Therefore I propose that in addition to the currently existing
multidimensional array data type of C/C++ there be introduced into the
C++ standard a new array data type that is akin in functionality to
that of the other major programming languages used in numerical
computations.  By adding a keyword 'array' one could define e.g.

      double array m[300][300];

for passing to a subprogram of the type

      void sub(double array [][], int n1, int n2)

to be referenced inside the subprogram with the m[i][j] notation.
Preferrably there should also be inquiry functions to determine the
extent of each dimension of a multidimensional array so that the values
n1 and n2 above need not be passed through the parameter list.

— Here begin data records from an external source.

Sc4RuCuAgGa in R-3m, #166, (2,2) superlattice by r2SCAN meta-GGA → density of states N(E) averaged over approximately EF ± 0.4 eV 0.566 states/eV per atom
Co3Ru3Al5Ge in Cmm2, #35, (1,1) superlattice by AM05 → density of states N(E) averaged over approximately EF ± 0.4 eV 0.536 states/eV per atom
BaCo3Pb2 in P6/mmm, #191 by GGA-PBEsol → density of states N(E) averaged over approximately EF ± 0.4 eV 1.331 states/eV per atom, VRH shear modulus G 48.19 GPa, E_Hill 122.7 GPa, stiffness matrix element C11 141.5 GPa, stiffness matrix element C12 48.24 GPa, stiffness matrix element C13 67.09 GPa
HfPd in P4/nmm, #129 by MVS (remark: doubtful: the average over energy may be far from the value at the Fermi level itself, and can even change the other way) → density of states N(E) averaged over approximately EF ± 0.4 eV 0.788 states/eV per atom
Ba4Hg3Ga in Pmm2, #25 by HSE06 hybrid DFT → density of states N(E) averaged over approximately EF ± 0.4 eV 0.773 states/eV per atom
Hf2Zr2C3S in Cmm2, #35, (2,2) superlattice by mBEEF → density of states N(E) averaged over approximately EF ± 0.4 eV 0.237 states/eV per atom
Ta4FeCo in I422 by MS0 → density of states N(E) averaged over approximately EF ± 0.4 eV 0.957 states/eV per atom
Ti2AlInN in P2/m, #10, (1,1) superlattice by r2SCAN meta-GGA → density of states N(E) averaged over approximately EF ± 0.4 eV 0.483 states/eV per atom
V2RuPt in Pmmm, #47, (4,4) superlattice by r2SCAN meta-GGA → density of states N(E) averaged over approximately EF ± 0.4 eV 1.062 states/eV per atom
ZrTaNbN in P4mm, #99, (1,1) superlattice by AM05 → density of states N(E) averaged over approximately EF ± 0.4 eV 0.739 states/eV per atom
MoNi3Cu4 in P-4m2, #115 by BLYP → density of states N(E) averaged over approximately EF ± 0.4 eV 0.986 states/eV per atom, maximum local spin moment 0.000 Bohr magnetons
ordered Zr1.5Ti1.5Sn in P-6m2, #187, (1,1) superlattice by GGA-PBEsol → density of states N(E) averaged over approximately EF ± 0.4 eV 1.132 states/eV per atom
Ni2Sn3 in P-3m1, #164 by LAK → density of states N(E) averaged over approximately EF ± 0.4 eV 0.508 states/eV per atom
Co3Pt in P4/mmm, #123 by HSE12 → density of states N(E) averaged over approximately EF ± 0.4 eV 0.394 states/eV per atom, spin polarisation of the electronic states near the Fermi level -52.42 %, maximum local spin moment 2.260 Bohr magnetons
NbWFe2Co8 in P-4m2, #115, (1,1) superlattice by r2SCAN meta-GGA → density of states N(E) averaged over approximately EF ± 0.4 eV 1.053 states/eV per atom, spin polarisation of the electronic states near the Fermi level -52.21 %, maximum local spin moment 2.827 Bohr magnetons
Cs3RbK2BiAs in P3m1, 1 + 1 superlattice by GGA-PBEsol → density of states N(E) averaged over approximately EF ± 0.4 eV 0.744 states/eV per atom
CaPt2Sb2 in P4/nmm, #129 by GGA-PBEsol → density of states N(E) averaged over approximately EF ± 0.4 eV 0.459 states/eV per atom
ZrNi2SiGe in I4mm, #107, (1,1) superlattice by revTPSS → density of states N(E) averaged over approximately EF ± 0.4 eV 0.620 states/eV per atom
HfGaSn2 in I4/mmm, #139 by rSCAN → density of states N(E) averaged over approximately EF ± 0.4 eV 0.559 states/eV per atom
V2Pd in P4/nmm by AM05 → density of states N(E) averaged over approximately EF ± 0.4 eV 0.950 states/eV per atom
BaPtGaSnGe in Amm2, #38, (2,2) superlattice by GGA-PBEsol → density of states N(E) averaged over approximately EF ± 0.4 eV 0.356 states/eV per atom
ordered Hf2Zr0.5Ti0.5N in Cmmm, #65, (1,1) superlattice by r2SCAN+SOC → density of states N(E) averaged over approximately EF ± 0.4 eV 0.557 states/eV per atom
Hg4SrAs2 in R-3m, #166 by MS-B86bl → density of states N(E) averaged over approximately EF ± 0.4 eV 0.325 states/eV per atom
WMoRuRh in P4/mmm, #123, (2,2) superlattice by TM → density of states N(E) averaged over approximately EF ± 0.4 eV 0.808 states/eV per atom
Y4AgAuMg2 in P4/nmm, #129, (2,2) superlattice by MS-PBEl → density of states N(E) averaged over approximately EF ± 0.4 eV 0.863 states/eV per atom
IrFe2Co2Ni in P2, #3, (1,1) superlattice by DFT-LDA → density of states N(E) averaged over approximately EF ± 0.4 eV 1.460 states/eV per atom, spin polarisation of the electronic states near the Fermi level 1.22 %, maximum local spin moment 2.315 Bohr magnetons
Pt10SnPb in Pmmm, #47, (1,1) superlattice by r2SCAN meta-GGA → density of states N(E) averaged over approximately EF ± 0.4 eV 0.790 states/eV per atom
ZrScAl in P3m1, #156, (2,2) superlattice by DFT-LDA → density of states N(E) averaged over approximately EF ± 0.4 eV 1.075 states/eV per atom
Co2NiCuAl2In2 in Pm, #6, (2,2) superlattice by r2SCAN meta-GGA → density of states N(E) averaged over approximately EF ± 0.4 eV 0.399 states/eV per atom, spin polarisation of the electronic states near the Fermi level -14.36 %, maximum local spin moment 1.003 Bohr magnetons
NbVCr4 in Pmma, #51, (2,2) superlattice by GGA-PBEsol → density of states N(E) averaged over approximately EF ± 0.4 eV 1.195 states/eV per atom
SnAu in P6/mmm, #191, (4,4) superlattice by r2SCAN-L → density of states N(E) averaged over approximately EF ± 0.4 eV 0.385 states/eV per atom
LaRh2Si2O in I4/mmm, #139 by TM → density of states N(E) averaged over approximately EF ± 0.4 eV 0.405 states/eV per atom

It may be noted that the proposed addition does not affect/break
existing C/C++ code, hence no question of compatibility can arise.
There is further no problem of implementation as the proposed data type
is long present in a number of major programming languages.  Therefore
the adoptation of this proposal should be easy.

Literature:

[1]  Bjarne Stroustrup, The C++ Programming Langauge.  2nd ed.,
     p. 128-129. Addison-Wesley, 1991.

[2]  William H. Press et al., Numerical Recipes in C.  2nd ed.,
     p. 20-23. Cambridge University Press, 1992.

Submitter of comment:

Mok-Kong Shen
(signed) June 30, 1995

Postal address:                  E-mail:
Postfach 340238                  shen@lrz-muenchen.de
D-80099 Muenchen                 (invalid after August 30, 1995)
Germany